Let me start off by saying this: I like both Todd Young and Marlin Stutzman. I wish I could vote for both.
With that said, the rhetoric coming from Todd Young’s campaign for U.S. senate is getting ridiculous, calling Marlin Stutzman a “professional politician” and repeatedly linking him to Barack Obama. Some of Young’s supporters are openly accusing Stutzman of siding with the Democrats in their challenge to Young’s signatures.
Let’s get that last one out of the way right now. Stutzman is in a primary and he has a chance to automatically win the nomination without needing to fight a bruising primary battle and deplete his war chest in the process. If I was running for U.S. Senate and I had the opportunity to take my one opponent out of the game and avoid the fight I would do it. So would Todd Young, and any smart politician would do that.
Personally, I think Young got enough signatures, and every valid signature needs to be counted. The county clerks already certified that he had enough signatures. But if further investigation were to reveal that Young does not have enough signatures, he does not deserve to be on the ballot. Period. That does not represent “Obama tactics.” That is adhering to the rule of law. Everyone running statewide knows the requirements.
As far as Republicans “attacking” each other: That is what happens in a primary and everyone who gets into a race like this should expect to take some hits from the other side. Furthermore, Young has been attacking Stutzman every bit as hard as Stutzman has been attacking him, especially with the “Obama tactics” meme the Young campaign is spreading. Neither side has much room to complain about a “circular firing squad.”
Some of Young’s supporters are bringing up Richard Mourdock, which is a flawed comparison. Stutzman is not Mourdock, and this is not a case of a party that is divided because a challenger knocked off an incumbent who has been in office for 36 years in a primary. Mourdock may have won – and certainly would have done better – if not for “the comment” that has become infamous. Even then, the Democrat barely got 50% of the vote, with an exceptionally strong showing by the Libertarian candidate.

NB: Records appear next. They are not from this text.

Br 18.73 10.78 10.149
Cs 4.502 7.352 10.168
Br 20.793 14.398 10.161

Cs in place of one I atom (Bi8Br12Cs13I23, charge +1, atomic moments summing to 0.7 μB), relaxed in r2SCAN+rVV10:
56
Lattice="0 0 10.1746 16.6282 0 0 8.3141 14.4005 0" pbc="T T T"
Br 6.296 10.792 0.001
Cs 8.5 14.147 0.01
Br 12.48 14.38 0.047
Br 2.288 3.424 0.072
Br 6.275 3.562 0.056
Br 8.35 7.173 0.078
Br 10.454 10.761 0.086
Br 14.568 11.006 0.14
Cs 16.671 14.383 0.103
Br 10.22 3.501 0.15
Cs 12.246 7.319 0.243
Bi 12.514 2.369 1.702
Bi 16.686 9.578 1.702
Bi 4.251 2.338 1.896
Bi 8.338 9.583 1.875
Cs 16.854 4.659 2.931
I 14.822 1.178 3.054
I 18.857 8.16 3.064
Cs 20.866 11.973 3.275
I 6.471 1.048 3.422
Cs 8.337 4.703 3.359
I 12.505 4.808 3.413
I 6.199 8.349 3.448
I 14.543 8.369 3.379
Cs 12.568 12.016 3.358
I 2.151 1.103 3.526
I 10.537 1.089 3.456
I 4.282 4.78 3.518
I 10.431 8.353 3.545
I 16.816 11.93 3.471
I 8.364 12.043 3.471
Cs 14.103 6.275 6.394
I 16.16 2.648 6.483
I 18.287 6.262 6.506
I 20.761 9.535 6.727
I 8.293 2.332 6.819
I 18.66 13.238 6.826
I 14.619 13.251 6.834
I 22.928 13.286 6.752
Cs 4.24 2.353 6.883
I 6.149 6.015 6.852
I 10.48 5.997 6.896
I 12.507 9.539 6.866
Cs 8.321 9.605 6.91
I 10.338 13.262 6.855
Cs 12.239 2.198 7.012
Cs 16.716 9.905 7.012
Bi 20.842 11.984 8.352
Bi 8.271 4.754 8.479
Bi 16.686 4.761 8.458
Bi 12.5 12.058 8.476
Br 14.102 3.961 9.835
Br 16.121 7.406 9.839
Cs 4.451 7.235 10.161
Br 18.73 10.821 10.156
Br 20.749 14.386 10.153

Bi in place of one Br atom (Bi9Br11Cs12I24, charge +2), relaxed in r2SCAN+rVV10:
56
Lattice="0 0 10.1746 16.6282 0 0 8.3141 14.4005 0" pbc="T T T"
Br 16.749 7.175 0.04
Bi 12.539 14.38 -0.001
Br 10.347 3.632 0.06
Br 18.713 3.906 0.069
Br 6.131 4.082 0.094
Cs 12.41 6.942 0.064
Br 22.811 10.877 0.08
Bi 4.16 2.751 1.576
Bi 12.476 2.415 1.831
Bi 8.212 9.526 1.847
Bi 16.683 9.534 1.829
I 2.209 0.472 2.381
I 6.188 0.598 2.468
Cs 12.47 11.466 2.999
Cs 8.348 4.792 3.289
Cs 16.581 4.845 3.25
I 10.364 8.151 3.309
I 14.628 1.134 3.394
I 10.336 1.158 3.426
I 14.54 8.221 3.359
I 6.088 8.269 3.35
I 18.81 8.341 3.38
Cs 20.787 11.995 3.358
I 12.517 4.821 3.495
I 16.557 11.952 3.526
I 8.373 11.903 3.6
I 4.107 4.738 3.739
I 12.28 9.709 6.345
I 16.614 2.501 6.582
I 8.286 2.441 6.663
I 6.257 6.165 6.742
I 20.787 9.561 6.747
I 18.646 13.235 6.721
Cs 12.487 2.407 6.813
I 10.525 6.096 6.808
I 14.435 6.228 6.843
I 18.717 6.178 6.794
I 22.946 13.231 6.759
Cs 8.214 9.569 6.924
Cs 16.716 9.594 6.872
Cs 4.18 2.896 7.101
I 14.501 13.787 7.727
I 10.524 13.933 7.807
Bi 8.381 4.891 8.325
Bi 16.547 4.9 8.314
Bi 20.779 12.011 8.351
Bi 12.466 11.606 8.567
Br 14.435 10.179 9.944
Br 12.465 0.062 10.114
Br 14.519 3.611 10.138
Br 8.238 7.262 10.103
Cs 20.743 7.405 10.125
Br 10.409 10.427 10.07
Cs 15.959 0.029 10.166
Cs 8.985 0.062 10.155
Br 18.66 10.873 10.168

Bi in place of one Br atom (Bi9Br11Cs12I24, charge +3, atomic moments summing to 0.7 μB), relaxed in r2SCAN+rVV10:
56
Lattice="0 0 10.1746 16.6282 0 0 8.3141 14.4005 0" pbc="T T T"
Br 16.778 7.172 0.045
Br 18.666 10.872 0.001
Br 10.333 3.633 0.067
Br 18.74 3.863 0.051
Br 6.092 4.076 0.111
Cs 12.418 6.891 0.09
Br 22.834 10.876 0.083
Bi 4.144 2.853 1.649
Bi 12.475 2.411 1.837
Bi 16.701 9.534 1.83
Bi 8.205 9.533 1.853
I 2.187 0.446 2.316
I 6.193 0.575 2.365
Cs 12.496 11.46 2.995
Cs 8.427 4.801 3.311
Cs 16.506 4.846 3.264
I 10.389 8.173 3.324
Cs 20.792 12.02 3.35
I 14.632 1.138 3.396
I 10.333 1.157 3.425
I 14.533 8.231 3.353
I 6.102 8.273 3.364
I 18.818 8.357 3.391
I 12.503 4.815 3.509
I 16.534 11.962 3.52
I 8.394 11.91 3.603
I 4.055 4.74 3.779
I 12.191 9.7 6.307
I 16.623 2.493 6.595
I 8.269 2.438 6.673
I 20.789 9.563 6.738
I 18.649 13.23 6.714
Cs 12.489 2.381 6.814
I 10.524 6.077 6.812
I 6.238 6.153 6.755
I 14.439 6.234 6.835
I 18.734 6.168 6.801
I 22.954 13.225 6.753
Cs 8.143 9.566 6.923
Cs 16.781 9.588 6.863
Cs 4.182 2.904 7.105
I 14.515 13.792 7.793
I 10.504 13.935 7.839
Bi 8.39 4.888 8.334
Bi 16.531 4.903 8.31
Bi 20.783 12.015 8.343
Bi 12.461 11.502 8.493
Br 14.424 10.164 9.906
Cs 9.035 0.054 10.145
Br 12.474 0.074 10.098
Cs 15.925 0.054 10.146
Br 14.533 3.629 10.149
Br 8.261 7.263 10.114
Cs 20.751 7.476 10.104
Br 10.445 10.469 10.094
Bi 12.515 14.369 10.161

Bi in place of one Br atom (Bi9Br11Cs12I24, charge +1, atomic moments summing to 0.7 μB), relaxed in r2SCAN+rVV10:
56
Lattice="0 0 10.1746 16.6282 0 0 8.3141 14.4005 0" pbc="T T T"
Cs 12.451 7.045 0.021
Br 16.745 7.17 0.041
Br 18.698 10.878 0.001
Br 10.358 3.646 0.066
Br 18.687 3.818 0.068
Br 22.802 10.905 0.094
Br 6.192 4.02 0.177
Bi 4.18 2.686 1.678
Bi 12.466 2.426 1.827
Bi 8.233 9.535 1.818
Bi 16.664 9.547 1.798
I 2.212 0.395 2.388
I 6.208 0.475 2.453
Cs 12.472 11.413 3.028
Cs 8.308 4.8 3.291
Cs 16.618 4.853 3.254
I 10.366 8.146 3.295
I 14.565 8.187 3.329
I 6.108 8.262 3.322
I 14.617 1.122 3.386
I 10.328 1.151 3.419
I 18.815 8.351 3.381
Cs 20.774 11.951 3.361
I 12.508 4.824 3.498
I 8.347 11.884 3.62
I 16.572 11.932 3.554
I 4.017 4.959 3.67
I 12.448 9.446 6.418
I 8.313 2.447 6.648
I 16.597 2.511 6.563
I 18.644 13.23 6.72
Cs 12.494 2.44 6.814
I 10.498 6.088 6.832
I 6.242 6.157 6.752
I 18.69 6.206 6.826
I 20.807 9.552 6.765
I 22.953 13.233 6.762
I 14.434 6.193 6.854
Cs 8.282 9.546 6.898
Cs 16.649 9.584 6.873
Cs 4.156 2.948 7.082
I 14.486 13.848 7.696
I 10.494 14.063 7.821
Bi 8.35 4.876 8.349
Bi 16.571 4.878 8.353
Bi 20.784 12.007 8.356
Bi 12.413 11.677 8.45
Br 14.483 10.342 9.983
Br 10.348 10.469 9.996
Cs 8.972 0.047 10.134
Br 12.457 0.089 10.084
Br 8.222 7.273 10.084
Cs 15.96 0.07 10.16
Br 14.489 3.629 10.157
Cs 20.721 7.32 10.165
Bi 12.562 14.375 10.172

Bi in place of one I atom (Bi9Br12Cs12I23, charge +2), relaxed in r2SCAN+rVV10:
56
Lattice="0 0 10.1746 16.6282 0 0 8.3141 14.4005 0" pbc="T T T"
Br 8.423 7.122 0.095
Br 10.521 10.705 0.098
Cs 8.279 0.035 0.169
Br 6.342 10.75 0.16
Br 10.011 3.456 0.475
Br 14.451 11.26 0.514
Cs 12.415 7.25 0.564
Bi 16.791 9.708 1.64
Bi 12.479 2.203 1.664
Bi 4.032 2.498 1.794
Bi 8.452 9.499 1.963
Cs 16.711 4.789 2.587
I 19.078 8.373 2.845
I 14.747 0.856 2.89
I 1.987 1.188 3.386
I 6.254 1.161 3.366
Cs 20.957 11.888 3.377
I 10.502 1.039 3.503
Cs 8.287 4.668 3.479
I 4.18 4.864 3.467
I 6.285 8.285 3.493
I 8.459 11.976 3.519
I 16.867 11.977 3.507
Cs 12.557 12.087 3.514
I 12.73 4.624 3.639
I 14.842 8.284 3.639
I 10.519 8.287 3.784
Bi 13.435 6.66 5.844
I 15.95 2.821 6.163
I 18.07 6.338 6.221
I 18.862 13.117 6.708
Cs 4.076 2.462 6.826
I 6.421 6.015 6.758
I 10.453 13.04 6.758
Cs 12.315 2.076 6.926
I 8.371 2.251 6.87
I 20.878 9.415 6.88
Cs 16.859 9.875 6.88
I 14.714 13.224 6.894
I 23.059 13.204 6.872
Cs 8.421 9.53 7.071
I 11 5.719 7.405
I 13.035 9.243 7.395
Bi 15.793 5.286 7.721
Bi 20.936 11.907 8.391
Bi 8.305 4.629 8.586
Bi 12.598 12.123 8.594
Br 16.12 7.52 9.849
Br 14.061 3.88 9.878
Br 4.028 0.104 10.013
Br 2.22 3.732 10.013
Br 18.433 11.073 10.025
Br 12.134 0.075 10.054
Br 6.192 3.601 10.073
Cs 4.506 7.015 10.088
Cs 8.567 14.026 10.13

Bi in place of one I atom (Bi9Br12Cs12I23, charge +4), loosely relaxed in r2SCAN+rVV10:
56
Lattice="0 0 10.1746 16.6282 0 0 8.3141 14.4005 0" pbc="T T T"
Br 10.229 3.052 0.01
Br 6.318 10.485 0.04
Cs 16.599 14.283 0.013
Cs 8.367 14.264 0.115
Br 8.5 6.945 0.273
Cs 12.373 7.574 0.295
Br 14.467 10.958 0.335
Br 21.129 14.215 0.266
Bi 16.83 9.747 1.713
Bi 12.51 2.169 1.785
Bi 8.274 9.543 1.788
Bi 4.113 2.317 1.861
Cs 16.851 4.685 2.911
I 11.851 4.963 3.067
Cs 8.063 4.585 3.244
I 18.935 8.323 3.158
I 6.305 1.074 3.295
I 14.808 8.024 3.341
I 8.248 12.036 3.322
Cs 12.517 12.161 3.283
I 4.16 4.796 3.36
Cs 20.919 11.968 3.421
I 10.446 1.007 3.454
I 2.027 1.159 3.512
I 6.317 8.272 3.494
I 16.728 11.956 3.522
I 14.653 1.387 3.613
I 10.568 8.846 3.947
Bi 12.607 7.022 5.193
I 14.76 4.918 6.153
I 8.335 2.34 6.669
Cs 17.083 9.581 6.716
I 10.43 12.932 6.657
Cs 4.346 2.328 6.806
I 18.831 5.874 6.812
I 6.42 6.045 6.789
I 20.926 9.514 6.786
I 14.664 13.193 6.861
I 18.76 13.184 6.874
I 23.048 13.258 6.872
Cs 12.307 2.121 7.113
I 13.313 9.257 7.145
Cs 8.291 9.587 7.071
I 10.826 5.875 7.357
Bi 20.924 11.964 8.356
Bi 8.259 4.583 8.532
Bi 16.683 4.894 8.538
Bi 12.52 12.043 8.477
Br 16.307 7.243 9.843
Br 18.568 3.382 10.019
Br 6.132 3.519 10.046
Br 12.248 14.356 10.039
Br 14.555 3.493 10.074
Br 18.6 10.924 10.116
Cs 4.541 7.103 10.157
Br 10.398 10.695 10.152

Bi in place of one I atom (Bi9Br12Cs12I23, charge +3, atomic moments summing to 0.7 μB), loosely relaxed in r2SCAN+rVV10:
56
Lattice="0 0 10.1746 16.6282 0 0 8.3141 14.4005 0" pbc="T T T"
Br 10.215 3.066 0.033
Br 6.297 10.47 0.002
Cs 16.627 14.238 0.081
Cs 8.354 14.328 0.079
Br 8.45 6.97 0.263
Cs 12.532 7.551 0.3
Br 14.445 11.017 0.343
Br 21.076 14.177 0.299
Bi 16.79 9.642 1.602
Bi 12.518 2.167 1.787
Bi 8.261 9.574 1.793
Bi 4.155 2.307 1.949
Cs 16.792 4.815 2.698
I 11.931 4.955 3.077
I 18.879 8.234 3.138
Cs 8.128 4.628 3.25
I 8.209 12.097 3.289
I 6.329 1.047 3.397
I 4.205 4.83 3.353
I 14.716 8.205 3.437
Cs 20.798 11.9 3.36
Cs 12.565 12.081 3.394
I 10.448 1.022 3.498
I 2.001 1.211 3.549
I 6.264 8.305 3.488
I 16.757 11.944 3.511
I 14.666 1.442 3.633
I 10.516 8.74 3.842
Bi 12.63 6.979 5.232
I 14.8 5.035 6.107
I 8.328 2.344 6.687
Cs 17.022 9.52 6.728
I 20.944 9.541 6.724
I 10.422 13.087 6.707
Cs 4.274 2.308 6.839
I 18.906 5.864 6.82
I 6.427 6.071 6.79
I 14.682 13.188 6.886
I 18.747 13.195 6.865
I 23.045 13.272 6.853
Cs 12.33 2.163 7.114
I 13.19 9.28 7.13
Cs 8.355 9.581 7.055
I 10.805 5.912 7.371
Bi 20.915 11.967 8.327
Bi 16.834 4.567 8.409
Bi 12.519 12.074 8.514
Bi 8.237 4.582 8.559
Br 16.362 7.468 9.897
Br 2.077 3.192 9.997
Br 6.125 3.463 10.034
Br 14.527 3.446 10.068
Cs 4.369 7.136 10.097
Br 10.397 10.668 10.13
Br 18.655 10.86 10.104
Br 12.309 14.294 10.169

Bi in place of one I atom (Bi9Br12Cs12I23, charge +1, atomic moments summing to 0.7 μB), relaxed in r2SCAN+rVV10:
56
Lattice="0 0 10.1746 16.6282 0 0 8.3141 14.4005 0" pbc="T T T"
Br 8.695 7.129 0.107
Br 10.45 10.896 0.099
Br 18.623 10.95 0.055
Br 21.04 14.235 0.062
Cs 16.607 14.294 0.088
Br 10.127 3.138 0.191
Br 14.497 11.123 0.214
Cs 12.435 7.521 0.306
Bi 4.153 2.528 1.765
Bi 16.612 9.606 1.78
Bi 12.428 2.216 1.86
Bi 8.389 9.559 1.878
Cs 16.624 4.743 2.635
I 18.861 8.188 2.99
I 2.005 1.245 3.246
I 6.324 1.138 3.288
Cs 8.332 4.726 3.286
I 12.395 4.786 3.344
Cs 20.825 11.863 3.268
I 8.29 12.091 3.345
I 14.709 1.217 3.405
I 6.205 8.329 3.387
Cs 12.499 12.073 3.357
I 10.433 0.934 3.54
I 14.534 8.35 3.478
I 4.209 4.823 3.623
I 16.745 11.912 3.592
I 10.437 8.411 3.684
I 17.396 6.403 6.044
Bi 14.309 6.09 6.372
I 8.355 2.41 6.719
I 22.905 13.013 6.698
I 10.346 13.203 6.689
I 6.618 6.218 6.77
I 20.5 9.389 6.771
I 14.581 13.368 6.784
Cs 12.542 2.039 6.927
I 16.568 2.288 6.865
Cs 4.157 2.417 6.887
I 18.668 13.262 6.938
I 12.612 9.544 6.984
Cs 8.482 9.662 6.994
I 11.245 5.742 7.197
Cs 16.543 10.005 7.151
Bi 16.208 4.797 8.359
Bi 20.799 11.849 8.396
Bi 12.479 12.133 8.435
Bi 8.517 4.732 8.491
Br 16.153 7.403 9.926
Br 4.07 0.235 10.021
Br 14.264 3.614 10.076
Br 6.342 3.861 10.095
Br 2.362 3.953 10.085
Cs 4.471 7.168 10.107
Br 6.319 10.557 10.081
Cs 8.303 14.218 10.112

Bi in place of one Cs atom (Bi9Br12Cs11I24, charge +4), relaxed in r2SCAN+rVV10:
56
Lattice="0 0 10.1746 16.6282 0 0 8.3141 14.4005 0" pbc="T T T"
Br 6.35 10.944 0.039
Cs 8.289 14.135 0.045
Br 10.548 3.996 0.086
Br 6.067 4.119 0.145
Cs 12.262 7.425 0.087
Cs 16.775 14.254 0.12
Br 20.425 14.305 0.099
Br 4.689 0.127 0.155
Br 14.717 10.555 0.169
Br 10.661 11.07 0.181
Br 16.015 6.518 0.508
Bi 4.271 2.447 1.477
Bi 16.787 9.307 1.621
Bi 12.463 2.246 1.713
Bi 8.494 9.722 1.778
I 18.667 4.558 3.05
I 19.104 7.484 2.997
I 14.513 0.875 3.237
I 1.827 1.573 3.216
Cs 8.495 5.035 3.175
I 13.12 4.851 3.341
I 6.35 8.38 3.29
I 17.177 11.671 3.286
Cs 21.071 11.911 3.297
I 10.612 8.393 3.377
Cs 12.619 11.909 3.39
I 10.268 1.442 3.451
I 6.202 1.734 3.491
I 8.59 12.134 3.524
I 14.845 8.357 3.859
Bi 15.793 5.496 4.761
I 16.233 2.779 6.122
I 6.185 5.932 6.603
I 10.414 5.977 6.563
I 20.868 9.6 6.575
I 14.675 13.248 6.634
I 18.205 6.345 6.713
Cs 8.33 9.621 6.739
I 12.375 9.623 6.843
I 18.689 13.215 6.752
Cs 12.254 2.286 6.862
Cs 4.393 2.427 6.86
I 22.955 13.36 6.857
I 10.442 13.474 6.9
Cs 16.647 9.913 6.995
I 8.311 2.25 7.11
I 14.168 6.069 7.123
Bi 8.394 4.907 8.332
Bi 20.851 11.981 8.292
Bi 12.544 12.083 8.317
Bi 16.489 4.582 8.647
Br 2.027 2.983 9.501
Br 14.603 2.828 9.738
Br 8.499 7.498 9.949
Cs 4.749 7.55 9.887
Br 18.783 10.207 10.003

Plus, while Young has a huge advantage over Stutzman in fundraising, Stutzman has significantly more money than Baron Hill, who has a ton of baggage. Hill is not Donnelly. No matter who wins the primary, they will be favored to defeat Baron Hill in November – especially as voters statewide are reminded of Hill’s famous “this is my meeting” meltdown in 2009, refusing to allow a student to film his speech for a school project.
Ultimately, we should let the process play out. I hope Young survives this challenge and I think Republicans will be better off with an issue-oriented primary between the two than no primary at all. Young’s campaign needs to cool down the anti-Stutzman rhetoric before they alienate voters, especially voters who have not yet made a decision.